The Ideal Solution: dPaaS Makes Big Data Success a Reality
Thankfully, there’s an entirely new approach to Big Data management and integration that is finally giving businesses of all sizes an effective, manageable, scalable and future-ready way to leverage Big Data.
Data Platform as a Service, or dPaaS, is a unified multi-tenant, cloud-based platform that provides integration and data management as fully managed services for a more flexible and data-centric, application-agnostic way to meet nearly any Big Data need. Rather than focusing on integrating applications, dPaaS integrates the data, ensuring cleanliness, quality, accessibility and compliance across every application that reads or writes to the data lake.
With dPaaS, companies can say “goodbye” to data silos and complex, costly integration projects, and instead enjoy the ability to add new applications at any time, draw from a consolidated data repository and retain complete visibility of the full data lifecycle, all with built-in compliance and governance.
Here are a few key features.
Unified Data Management
With dPaaS, an organization’s entire data repository is managed in a single, comprehensive store. Whereas iPaaS and app-to-app integrations can leave data silos, mismatched fields, missing values, duplications and other “dirty” data issues, dPaaS maintains the data independent of applications. It creates and persists a schema-less, central repository complete with the requisite metadata relationships to mesh with virtually any data source, enabling businesses to easily add new applications any time with the confidence that the data will be clean, comprehensive and accurate.

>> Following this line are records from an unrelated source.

monoclinic Sc3Zn7Ga2 in C2/m, (100) slab, 8.5 Å thick; GGA-PBEsol; specific surface energy: 1.19 J/m²
orthorhombic In4GeS3 in Pmmn, (100) slab, 8.3 Å thick; LDA; N(E) within ~0.2 eV of EF: 0.495 states/eV per atom
monoclinic Co2PdAu6 in C2/m; HSE; average volume per atom: 16.4 Å^3/atom
LaPd4Sn6 in I-42m; GGA-PBEsol; lowest q = 0 optical phonon frequency ν_opt (minus sign if imaginary): 35.04 cm-1
Ca3Ni4In4, (001) film, about 8 Å thick (on the ordered crystal's own axes); SG4; N(E) within ~0.2 eV of EF: 0.759 states/eV per atom
YInBi2, (110) film, about 9 Å thick, with Lu for the outermost Y; GGA-PBEsol (remark: doubtful); N(E) within ~0.2 eV of EF: 0.501 states/eV per atom
rhombohedral In7PAs4Sb2 in R3m; r²SCAN; a: 4.388 Å; c-axis lattice parameter: 75.42 Å
Cs3RbAg2P2 in Pm, neutral Rb-on-Ag antisite, 32-atom cell, from the pure elements; BLYP (remark: doubtful: it includes the strain energy of another functional's geometry); defect formation enthalpy ΔHf: 2.03 eV
Rb2BaSn2Se4 in C2/m, (010) surface, 8.5 Å film; TASK; E_vac − E_VBM: 3.80 eV
K2CuO2, film with its surfaces parallel to the (110) planes, roughly 11 angstroms thick, using the ordered phase's crystallographic axes, outermost copper atoms replaced by nickel; HSE; largest local spin magnetic moment μ_spin: 1.463 μ_B
rhombohedral potassium hexafluoroosmate(V) in R-3, (11-20) slab, 3.8 Å thick; GGA-PBEsol; specific surface energy: 0.07 J/m²
MgCd2HgSe4 in I-42m, Ag substituting for Mg, 1 in 4; r²SCAN; energy of substitution: 3.33 eV
Pd2Au5Ag2, film with its surfaces parallel to the (001) planes, roughly 8 angstroms thick, using the ordered phase's crystallographic axes, outermost gold atoms replaced by mercury; GGA-PBEsol; E_vac − EF: 4.52 eV
rhombohedral Ta2WMoO11 in R3m; rVV10; computed band gap: 2.71 eV
ZnV2O6 in Amm2, neutral Zn interstitial, 36-atom cell; PBEsol+U; largest local spin magnetic moment μ_spin: 1.023 μ_B
Li2MnTeO6 in C2, (100) surface, 4.7 Å film; r²SCAN; E_vac − E_VBM: 5.70 eV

Keeping up with constantly evolving compliance requirements is becoming increasingly difficult and expensive, with time-consuming and resource-intensive audits and continuous re-certifications. But, with dPaaS, compliance is assured at the data level on continuously-certified infrastructure maintained by the platform provider, ensuring a holistic approach to compliance, rather than a piecemeal, fragmented application focus. Not to mention, dPaaS shifts the bulk of the compliance burden to the provider, with data compliance in all states—both at rest and in motion.
Center of Excellence
dPaaS builds an integration center of excellence (COE) that allows even SMBs to leverage the resources, knowledge, processes, tools and talent of the vendor to achieve greater efficiency and tackle more complex business processes and challenges. Building a COE internally would be patently impossible with even a decent-sized team, but with dPaaS, the COE comes standard. The platform vendor provides the experts, resources and tools to deliver a comprehensive integration COE, allowing virtually any size business to leverage cutting-edge expertise and services.
Unlike do-it-yourself iPaaS solutions, dPaaS shifts the burden of integration complexity onto the platform provider, who takes responsibility for ETL and other “plumbing” processes that form the basis of the integration. This is not only exceptionally more cost effective for the business, but also enables continuous access to the latest technologies from a provider that has a competitive incentive to stay on the cutting-edge. That means the internal staff and budget can be applied to more strategic projects that drive revenue and serve the organization’s core mission.
The Future Is Bright With dPaaS
With its comprehensive, unified approach to data integration and management, dPaaS is showing tremendous promise to move us past the data mining stage to the data leveraging stage of Big Data. By providing all of the tools and expertise—as well as a future roadmap—dPaaS enables businesses to launch and operate a Big Data initiative far more efficiently, effectively and affordably than a DIY approach.
Instead of wasting time and expertise on janitorial work to clean, harmonize and synchronize data and reinventing the wheel with each new application integration, dPaaS allows each business to focus on extracting actionable intelligence quickly and accurately to gain—and maintain—a competitive edge.